* _Goal of the exercise_
Give the count of lines in the entries below that contain the string "methods", and only that count.

* _Material for the task_
◆ ◆ ◆

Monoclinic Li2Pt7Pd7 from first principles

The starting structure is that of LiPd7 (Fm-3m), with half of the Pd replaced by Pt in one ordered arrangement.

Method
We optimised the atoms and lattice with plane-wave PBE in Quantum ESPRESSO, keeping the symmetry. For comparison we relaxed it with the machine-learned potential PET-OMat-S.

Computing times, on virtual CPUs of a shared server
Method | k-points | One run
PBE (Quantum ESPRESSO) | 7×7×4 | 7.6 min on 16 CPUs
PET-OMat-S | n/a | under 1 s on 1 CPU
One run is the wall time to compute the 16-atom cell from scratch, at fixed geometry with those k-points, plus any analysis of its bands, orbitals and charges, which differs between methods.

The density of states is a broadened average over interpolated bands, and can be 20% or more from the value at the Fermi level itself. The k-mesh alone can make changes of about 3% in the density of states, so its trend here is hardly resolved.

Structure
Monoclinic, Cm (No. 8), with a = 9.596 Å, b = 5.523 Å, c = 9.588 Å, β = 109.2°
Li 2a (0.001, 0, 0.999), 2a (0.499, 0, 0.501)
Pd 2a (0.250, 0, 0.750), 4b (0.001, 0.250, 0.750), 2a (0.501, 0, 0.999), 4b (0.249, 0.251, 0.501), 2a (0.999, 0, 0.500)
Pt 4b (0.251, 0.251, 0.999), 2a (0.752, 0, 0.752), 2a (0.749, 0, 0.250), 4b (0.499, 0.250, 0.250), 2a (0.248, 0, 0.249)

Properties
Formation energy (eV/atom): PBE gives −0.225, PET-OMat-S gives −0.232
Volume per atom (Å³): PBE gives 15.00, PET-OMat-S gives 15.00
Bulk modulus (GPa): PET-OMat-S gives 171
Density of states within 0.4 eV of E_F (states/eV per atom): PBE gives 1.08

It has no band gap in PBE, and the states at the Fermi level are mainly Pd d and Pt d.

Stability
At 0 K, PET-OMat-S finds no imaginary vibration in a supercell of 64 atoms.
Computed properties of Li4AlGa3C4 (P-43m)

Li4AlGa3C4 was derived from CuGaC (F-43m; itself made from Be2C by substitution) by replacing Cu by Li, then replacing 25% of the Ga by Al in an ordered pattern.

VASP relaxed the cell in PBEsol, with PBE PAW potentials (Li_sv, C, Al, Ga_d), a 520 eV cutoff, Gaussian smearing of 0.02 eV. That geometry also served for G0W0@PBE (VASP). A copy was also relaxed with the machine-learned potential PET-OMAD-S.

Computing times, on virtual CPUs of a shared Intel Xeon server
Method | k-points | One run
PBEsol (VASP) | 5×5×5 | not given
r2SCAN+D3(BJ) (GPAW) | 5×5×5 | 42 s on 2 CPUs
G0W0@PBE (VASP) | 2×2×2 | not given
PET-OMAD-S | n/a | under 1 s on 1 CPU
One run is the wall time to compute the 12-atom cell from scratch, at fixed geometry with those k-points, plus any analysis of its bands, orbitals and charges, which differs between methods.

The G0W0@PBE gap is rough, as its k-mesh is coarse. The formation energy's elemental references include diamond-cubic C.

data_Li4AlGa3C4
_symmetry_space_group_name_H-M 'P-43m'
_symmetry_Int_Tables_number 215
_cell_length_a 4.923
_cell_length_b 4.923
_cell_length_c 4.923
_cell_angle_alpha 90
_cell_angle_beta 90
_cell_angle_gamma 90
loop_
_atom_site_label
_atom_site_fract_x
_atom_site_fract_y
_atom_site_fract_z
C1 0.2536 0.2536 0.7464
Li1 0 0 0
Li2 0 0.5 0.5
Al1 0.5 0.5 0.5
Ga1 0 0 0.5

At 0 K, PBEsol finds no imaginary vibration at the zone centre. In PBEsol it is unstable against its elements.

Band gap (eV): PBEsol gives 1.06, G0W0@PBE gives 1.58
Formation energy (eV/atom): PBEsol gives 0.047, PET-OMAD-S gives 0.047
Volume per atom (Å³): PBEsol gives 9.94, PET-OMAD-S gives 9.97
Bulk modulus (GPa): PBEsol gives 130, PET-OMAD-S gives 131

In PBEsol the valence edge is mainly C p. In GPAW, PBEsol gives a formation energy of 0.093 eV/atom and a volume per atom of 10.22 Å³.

◆ ◆ ◆

* _Task result_
2